ORDER/SUBSCRIBE          SPONSORS          CONTACT          WHAT'S NEW          INDEX/SEARCH













Reviewer biography

Anthropological Intelligence: The Deployment and Neglect of American Anthropology in the Second World War

by David H. Price
Duke University Press, Durham, NC, 2008
400 pp. Trade, $89.95; paper, $24.95
ISBN: 0-8223-0-8223; ISBN: 0-8223-0-8223.

Reviewed by Jonathan Zilberg

jonathanzilberg@gmail.com



Anthropological Intelligence is an extraordinarily timely book for the discipline. It appears at a time when anthropologists and social scientists are being increasingly drawn into the “war on terror” or more commonly to work against the mobilization of the social sciences for purposes of national security. Indeed, in November 2007, the American Anthropology Association’s Executive Board following upon the Ad Hoc Commission on the Engagement of Anthropology with U.S. National Security and Intelligence Communities concluded that though anthropologists are “obliged to help improve U.S. government policies”, working with the U.S. military or intelligence projects, particularly with the Army’s newly instituted Human Terrain Systems constitutes a violation of the AAA Code of Ethics. The reasons for this are that such engagement contradicts the principle of informed consent, to doing no harm to those we study in terms of identifying military targets, and above all that it makes the discipline complicit with US global militarism. Considering this backdrop, specifically the criticism that HTS is a 21st Century version of the Vietnam era CORDS counterinsurgency program and that these code of ethics came about as a reaction to CORDS and Project Camelot in Latin America, the book provides a groundbreaking study of the ethical complications facing anthropologists who would work for the state. In finally breaking the silence on the unknown story of the hidden or unstated connections between anthropology and government in the 20th century, and the lessons it provides for this century, it may well become the most critical disciplinary text of its time.

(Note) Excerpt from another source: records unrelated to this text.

First-principles data

* clean NiSi(010) (Pnma setting, b the shortest axis), Cl atom (bonded to B, and to Si of the surface) of intact adsorbed BCl3, adsorbate coverage of 0.89 per nm²: r2SCAN+rVV10 (remark: the thin slab distorts; the surface is metastable, as it has a lower form; at best metastable, as a reacted form is lower) Cl-B bond distance 2.05 Å, adsorbate–substrate bond distance d(Cl–Si) 2.29 Å, vertical position with respect to the top non-H surface atom prior to adsorption 2.0 Å
* SiO2/4H-SiC structure with polar interfaces, C atom (bonded to 1 C at 1.30 Å and 2 Si at 1.83 Å; bonded to the added C; 6.1 Å into the 4H-SiC from the interface at the C face (000-1) of 4H-SiC) at interstitial C (charge +1; spin moment 1 μB; 5.3 Å into the 4H-SiC from the interface at the C face (000-1) of 4H-SiC) in a stack: PBEsol ΔSCF on HSE06 geometries (remark: atoms' shifts narrowly missed their lab check; one small model of the interface) initial-state component of the C 1s CLS vs. the same atom in the defect-free cell 1.46 eV
* GeH4 adsorbed on the clean Ir(111) surface, coverage 0.98 per nm², reacted: split into GeH (on Ir) and 3 × H (on Ir), 3 Ge-H bonds opened: vdW-DF2 (remark: the same calculation in r2SCAN+rVV10 missed its lab check) reaction energy for chemisorption from the gas, with reaction at the surface (negative = exothermic) -1.95 eV
* gaseous TaMe5, name: pentamethyltantalum: ωB97M-V//ωB97X-D3(BJ) Ta 5d component of the MO hosting the attached electron after geometry relaxation of the anion 85 %, H 1s component of the MO hosting the attached electron after geometry relaxation of the anion 10 %, r_rms of the extra electron's orbital in the relaxed anion 1.6 Å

Calculated properties

When tetragonal zircon BiVO4 [I41/amd] (+2.25% uniaxial strain along [001]) is calculated with LDA, the calculated smallest direct gap is 2.283 eV.
When PdPt2PTe [P21/m] is calculated with r2SCAN, the density is 11.82 g/cm3, the avg. NN distance r_NN is 2.356 Å, the cell length a is 6.126 Å, the unit cell dimension b is 3.858 Å, the unit-cell edge length c is 7.787 Å and the interaxial angle β in the conventional cell is 90.92 °.
When Ca2MnSbO6 [C2/m] (+1.2% shear strain between [001] and [010]) is calculated with r²SCAN+rVV10 (remark: not the ground state), the average electron effective mass is 1.12 mₑ.
We ran PBEsol+D3(BJ) on Pb3STe2 [P3m1] (remark: doubtful: it includes the strain energy of another functional's geometry) and found that its heat of formation is -0.2 eV per atom.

DFT results

With v2-sregTM, we obtain for AlMnSi (P4/nmm) a density of states within about 0.2 eV of the Fermi level of 0.334 states/eV per atom, a spin polarisation near the Fermi level of -49.06 % and a largest spin moment on one atom of 1.715 μB.

With HSE06+D3(BJ), we obtain for a freestanding sheet of Co2AsTe2 (P63/mmc) (number of layers: 2) a density of states within about 0.2 eV of the Fermi level of 0.172 states/eV per atom.

Calculations on the (001) surface of V2CuGa (P21/m) (8.3 Å film) with GGA-PBEsol yield a density of states within about 0.2 eV of the Fermi level of 0.794 states/eV per atom.

With WC, we obtain for a (010)-oriented surface of Al2Cu2Ni (Cm) (5.3-Å-thick slab) (remark: doubtful) a density of states within about 0.2 eV of the Fermi level of 0.373 states/eV per atom.

With r²SCAN, we obtain for TaCrC2 (P4/mmm) a density of states within about 0.2 eV of the Fermi level of 0.238 states/eV per atom, a mean Fermi velocity of 5.526 10⁵ m/s, a spin polarisation near the Fermi level of 28.51 % and a largest spin moment on one atom of 2.390 μB.

With r2SCAN+rVV10, we obtain for InCo2Ti2 (P4/mbm) a density of states within about 0.2 eV of the Fermi level of 0.738 states/eV per atom.

Calculations on the (110) surface of Sc4Zr5 (I4/mmm) (6.7 Å film) with HSE yield a density of states within about 0.2 eV of the Fermi level of 1.365 states/eV per atom.

With OFR2, we obtain for PdPt4Ti5 (P4/mmm) a density of states within about 0.2 eV of the Fermi level of 1.067 states/eV per atom.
First-principles data

[r²SCAN+rVV10] monoclinic CaSb2F12 in C2, no. 5: band gap pressure coefficient = -46.2 meV/GPa, calculated band-gap deformation potential dE_g/d ln V = 0.88 eV, calculated volume deformation potential of the minimum direct band gap = 0.92 eV, incompressibility K = 19.0 GPa
[r2SCAN] Nb2Ir2GaSb in I-42d: band gap pressure coefficient = -2.9 meV/GPa, calculated band-gap deformation potential dE_g/d ln V = 0.55 eV, calculated volume deformation potential of the minimum direct band gap = 0.55 eV, incompressibility K = 191 GPa
[r²SCAN+rVV10] 6H-rubidium magnesium chloride: band gap pressure coefficient = 170 meV/GPa, calculated band-gap deformation potential dE_g/d ln V = -5.46 eV, calculated volume deformation potential of the minimum direct band gap = -5.46 eV, incompressibility K = 32.2 GPa
[r²SCAN+U] triclinic Fe5Li5Si7O24 in P1, no. 1: band gap pressure coefficient = -24.1 meV/GPa, calculated band-gap deformation potential dE_g/d ln V = 1.30 eV, calculated volume deformation potential of the minimum direct band gap = 1.08 eV, d ln M/d ln V = 0.03, incompressibility K = 54.0 GPa
[r2SCAN] monoclinic Nd2Si2O7 (neodymium disilicate) in P21/c, no. 14 (remark: 4f levels left out): band gap pressure coefficient = 22.0 meV/GPa, calculated band-gap deformation potential dE_g/d ln V = -2.35 eV, calculated volume deformation potential of the minimum direct band gap = -2.35 eV, incompressibility K = 107 GPa
[r2SCAN] Zn2TeS in P-4m2: band gap pressure coefficient = 27.6 meV/GPa, calculated band-gap deformation potential dE_g/d ln V = -1.68 eV, calculated volume deformation potential of the minimum direct band gap = -1.68 eV, incompressibility K = 61.1 GPa
[r²SCAN+U] triclinic NiAg2TeO6 in P-1, no. 2: band gap pressure coefficient = -4.0 meV/GPa, calculated band-gap deformation potential dE_g/d ln V = 0.34 eV, d ln M/d ln V = 0.14, incompressibility K = 86.0 GPa
[r²SCAN+rVV10] monoclinic ZrBa2Te4 in P21/m, no. 11: band gap pressure coefficient = -119 meV/GPa, calculated band-gap deformation potential dE_g/d ln V = 2.85 eV, calculated volume deformation potential of the minimum direct band gap = 2.85 eV, incompressibility K = 24.0 GPa
[r2SCAN] orthorhombic KVO6HP in Pbca, no. 61: band gap pressure coefficient = 11.4 meV/GPa, calculated band-gap deformation potential dE_g/d ln V = -0.32 eV, calculated volume deformation potential of the minimum direct band gap = -0.32 eV, incompressibility K = 28.4 GPa
[r²SCAN+rVV10] triclinic GeTeSe in P1, no. 1: band gap pressure coefficient = -105 meV/GPa, calculated band-gap deformation potential dE_g/d ln V = 2.07 eV, calculated volume deformation potential of the minimum direct band gap = -0.04 eV, incompressibility K = 19.6 GPa
[r²SCAN+rVV10] orthorhombic BaCl2 in Pnma: band gap pressure coefficient = -48.7 meV/GPa, calculated band-gap deformation potential dE_g/d ln V = 1.76 eV, calculated volume deformation potential of the minimum direct band gap = 1.76 eV, incompressibility K = 36.2 GPa; vs measured: bulk modulus 47.2 GPa
[r²SCAN+rVV10] rhombohedral MgBi2Te4 in R-3m, no. 166: band gap pressure coefficient = -207 meV/GPa, calculated band-gap deformation potential dE_g/d ln V = 6.26 eV, calculated volume deformation potential of the minimum direct band gap = 2.84 eV, incompressibility K = 30.2 GPa
[r2SCAN] monoclinic SrB2Se4 in P21/c, no. 14: band gap pressure coefficient = -43.4 meV/GPa, calculated band-gap deformation potential dE_g/d ln V = 1.72 eV, calculated volume deformation potential of the minimum direct band gap = 1.72 eV, incompressibility K = 39.6 GPa
[r2SCAN] parawollastonite (CaSiO3) in P21/c: band gap pressure coefficient = 37.2 meV/GPa, calculated band-gap deformation potential dE_g/d ln V = -3.80 eV, calculated volume deformation potential of the minimum direct band gap = -4.17 eV, incompressibility K = 102 GPa; vs measured: CaSiO3 (perovskite, Pm-3m): bulk modulus 246 GPa (298 K, extrapolated to zero pressure (unquenchable phase), K0' fixed at 4, XRD compression)
[r2SCAN] Hg6SnP4Cl6 in P213: band gap pressure coefficient = 93.7 meV/GPa, calculated band-gap deformation potential dE_g/d ln V = -4.32 eV, incompressibility K = 46.1 GPa
[r2SCAN] NaCaLaF6 in P3: band gap pressure coefficient = 36.5 meV/GPa, calculated band-gap deformation potential dE_g/d ln V = -2.86 eV, calculated volume deformation potential of the minimum direct band gap = -2.63 eV, incompressibility K = 78.5 GPa
[r2SCAN] tetragonal Nb2Ta3Cu15S20 in P-42m, no. 111: band gap pressure coefficient = 0.7 meV/GPa, calculated band-gap deformation potential dE_g/d ln V = -0.03 eV, incompressibility K = 42.7 GPa
[r²SCAN+rVV10] monoclinic SbAsTe3 in C2/m, no. 12: band gap pressure coefficient = -164 meV/GPa, calculated band-gap deformation potential dE_g/d ln V = 3.75 eV, calculated volume deformation potential of the minimum direct band gap = 0.40 eV, incompressibility K = 22.9 GPa
[r2SCAN] rhombohedral RhScF6 in R-3, no. 148: band gap pressure coefficient = 28.7 meV/GPa, calculated band-gap deformation potential dE_g/d ln V = -0.65 eV, calculated volume deformation potential of the minimum direct band gap = -1.23 eV, incompressibility K = 22.5 GPa
[r²SCAN+rVV10] monoclinic Ba6Se5S in C2/m, no. 12: band gap pressure coefficient = -38.0 meV/GPa, calculated band-gap deformation potential dE_g/d ln V = 1.58 eV, calculated volume deformation potential of the minimum direct band gap = 2.03 eV, incompressibility K = 41.6 GPa
[r²SCAN+rVV10] orthorhombic GaY3Te6 in Cmc21, no. 36: band gap pressure coefficient = -24.9 meV/GPa, calculated band-gap deformation potential dE_g/d ln V = 1.13 eV, calculated volume deformation potential of the minimum direct band gap = 2.12 eV, incompressibility K = 45.2 GPa
[r²SCAN+rVV10] rhombohedral HfP2S6 in R3, no. 146: band gap pressure coefficient = -138 meV/GPa, calculated band-gap deformation potential dE_g/d ln V = 2.58 eV, calculated volume deformation potential of the minimum direct band gap = 3.08 eV, incompressibility K = 18.7 GPa
[r²SCAN+rVV10] Ba3Sb2P in P-62m: band gap pressure coefficient = -0.2 meV/GPa, calculated band-gap deformation potential dE_g/d ln V = 0.01 eV, calculated volume deformation potential of the minimum direct band gap = 0.43 eV, incompressibility K = 34.2 GPa
[r2SCAN] tetragonal LaOS in I4/mmm, no. 139: band gap pressure coefficient = 23.9 meV/GPa, calculated band-gap deformation potential dE_g/d ln V = -1.78 eV, calculated volume deformation potential of the minimum direct band gap = -1.78 eV, incompressibility K = 74.5 GPa
[r2SCAN] monoclinic Na3Sb3O14As2 in P21/c, no. 14: band gap pressure coefficient = 102 meV/GPa, calculated band-gap deformation potential dE_g/d ln V = -9.37 eV, calculated volume deformation potential of the minimum direct band gap = -10.5 eV, incompressibility K = 92.2 GPa
[r²SCAN+U] orthorhombic CrMnMg14O16 in Pmmm, no. 47: band gap pressure coefficient = 19.1 meV/GPa, calculated band-gap deformation potential dE_g/d ln V = -3.16 eV, d ln M/d ln V = 0.08, incompressibility K = 165 GPa
[r2SCAN] monoclinic ThTi2O6 (thorium titanate) in C2/c, no. 15: band gap pressure coefficient = 9.4 meV/GPa, calculated band-gap deformation potential dE_g/d ln V = -1.58 eV, calculated volume deformation potential of the minimum direct band gap = -1.10 eV, incompressibility K = 168 GPa
[r2SCAN] double perovskite ReLa2LiO6: band gap pressure coefficient = -1.9 meV/GPa, calculated band-gap deformation potential dE_g/d ln V = 0.19 eV, calculated volume deformation potential of the minimum direct band gap = 0.76 eV, d ln M/d ln V = 0.29, incompressibility K = 102 GPa
[r²SCAN+rVV10] monoclinic AgYTeSe in P21, no. 4: band gap pressure coefficient = -24.9 meV/GPa, calculated band-gap deformation potential dE_g/d ln V = 1.35 eV, calculated volume deformation potential of the minimum direct band gap = 1.34 eV, incompressibility K = 54.2 GPa
[r²SCAN+U] NiAlCrO4 in P4122: band gap pressure coefficient = 8.0 meV/GPa, calculated band-gap deformation potential dE_g/d ln V = -1.77 eV, calculated volume deformation potential of the minimum direct band gap = -1.65 eV, d ln M/d ln V = 0.14, incompressibility K = 222 GPa
[r2SCAN] orthorhombic Sc2CaS4 in Cmcm, no. 63: band gap pressure coefficient = -39.2 meV/GPa, calculated band-gap deformation potential dE_g/d ln V = 3.04 eV, calculated volume deformation potential of the minimum direct band gap = 2.17 eV, incompressibility K = 77.7 GPa
[r2SCAN] tetragonal Cu2YLaO2S2 in P4mm, no. 99: band gap pressure coefficient = 48.2 meV/GPa, calculated band-gap deformation potential dE_g/d ln V = -4.45 eV, calculated volume deformation potential of the minimum direct band gap = -4.45 eV, incompressibility K = 92.5 GPa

As a central figure in the Network of Concerned Anthropologists, David Price is struggling to prevent the “weaponization” of anthropology and the threat to anthropology by the state as in his earlier study Threatening Anthropology: McCarthyism and the FBI’s Surveillance of Activist Anthropologists (2004). However, for those very few conservative academics who to the contrary see a more robust role for social science in government and in this case for a more effective use of military activity in Iraq and Afghanistan, it may well have the opposite effect intended. For instance, as reported in the Armed Forces Journal on the occasion of the anthropologist Michael Bhatia’s death during deployment, one learns that HTS was established in 2006 as the military realized that more effective counter-insurgency required anthropological knowledge in order to “minimize the use of force” so as to reduce civilian mortality and thus more effectively achieve peace and stability than would be the case otherwise. In fact, Bhatia’s HTS team was responsible for a 70% reduction in lethal operations. It can therefore be argued that anthropologists have an essential role to play as they did during World War Two and in the Cold War, and that this is not so simply portrayed as “hit-man anthropology” which deliberately gains informants trust in order to betray it. All in all then, for those struggling with this dilemma, for those who are fundamentally opposed to the engagement and for those who would prefer a robust engagement with the state in terms of educating a more culturally informed and linguistically competent state department and intelligence service, this book is essential reading. In all this, contrary to what one might expect, Anthropological Intelligence may well come to serve as a timely reminder that anthropology specifically and the social sciences in general can and arguably should play a vital role in contributing to a better educated and more effective state precisely so as to work towards mitigating the damage of ill informed foreign policy and its disastrous counter-productive implementation.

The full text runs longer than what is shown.